DOCUMENT PASSAGE
== Segment start ==

I am trying to build an abstract interpreter for C. Probably not for the whole grammar but for just a subset of it. I have previously asked on what language to use. Before I proceed any further, I would like to know how this abstract interpretation works ?
I have gone through the Wiki links and the lecture note links. I have understood the rationale and the theory behind it. I have my analysis worked out. The part I am totally not able to understand is how to interpret the code. That is, I had the initial code. I now have it preprocessed. I have also performed some normalization to the code which is required by my analysis. Now, how do I execute the code line-by-line and extract data out it as I keep executing it? (Please tell me if this is impossible. Or there is some way to properly execute the program which will achieve my objective). I am looking at collecting the information like the memory address of the dynamically allocated space, the return addresses of the function call.
I was suggested CIL earlier, CIL is mostly a transformation tool, transforming the code to some normalized form taking care of many anomalies but I was not able to get any information pertaining to my problem.
My question is how to extract the information line by line and which language is preferable ? Imperative languages or functional languages ? I have been Googling quite a few days for information regarding this, but of no use. Any links are also highly appreciated. Thanks.
EDIT : I still have some doubts. I got the part where we try to build an virtual environment. Let me explain what I am trying to do, so that it will help the discussion. I am basically trying to do pointer analysis which mainly concentrates on pointer arithmetic. Now suppose I have a integer pointer and I do an pointer arithmetic then I cannot be sure if the pointer is still pointing to a valid data.

== Segment end ==

EXERCISE DIRECTIONS
According to the forum post about building an abstract interpreter for C, what kind of tool is CIL mostly?

SUPPLIED RECORDS
== Segment start ==

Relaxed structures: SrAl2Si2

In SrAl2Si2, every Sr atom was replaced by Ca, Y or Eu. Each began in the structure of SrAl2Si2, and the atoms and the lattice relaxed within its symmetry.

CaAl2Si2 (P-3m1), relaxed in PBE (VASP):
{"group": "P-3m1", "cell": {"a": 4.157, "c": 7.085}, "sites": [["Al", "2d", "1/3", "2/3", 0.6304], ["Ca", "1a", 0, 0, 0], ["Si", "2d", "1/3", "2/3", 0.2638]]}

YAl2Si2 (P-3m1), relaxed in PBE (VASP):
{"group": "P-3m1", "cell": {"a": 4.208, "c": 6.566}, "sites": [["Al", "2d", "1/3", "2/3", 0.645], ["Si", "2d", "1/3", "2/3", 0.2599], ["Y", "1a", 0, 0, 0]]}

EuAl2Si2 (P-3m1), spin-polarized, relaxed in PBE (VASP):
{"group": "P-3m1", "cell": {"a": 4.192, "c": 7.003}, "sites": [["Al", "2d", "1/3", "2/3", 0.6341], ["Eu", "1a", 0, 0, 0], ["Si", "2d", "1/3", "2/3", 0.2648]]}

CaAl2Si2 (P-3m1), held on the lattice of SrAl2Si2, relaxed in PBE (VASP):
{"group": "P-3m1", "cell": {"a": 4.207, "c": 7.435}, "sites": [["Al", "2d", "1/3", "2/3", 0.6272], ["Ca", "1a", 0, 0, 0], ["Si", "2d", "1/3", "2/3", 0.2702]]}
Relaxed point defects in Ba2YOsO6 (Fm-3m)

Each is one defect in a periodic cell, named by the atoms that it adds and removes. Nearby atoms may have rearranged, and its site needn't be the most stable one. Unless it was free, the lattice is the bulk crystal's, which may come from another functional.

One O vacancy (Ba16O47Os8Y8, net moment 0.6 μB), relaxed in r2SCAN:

== Segment end ==

EXPECTED ANSWER
A transformation tool.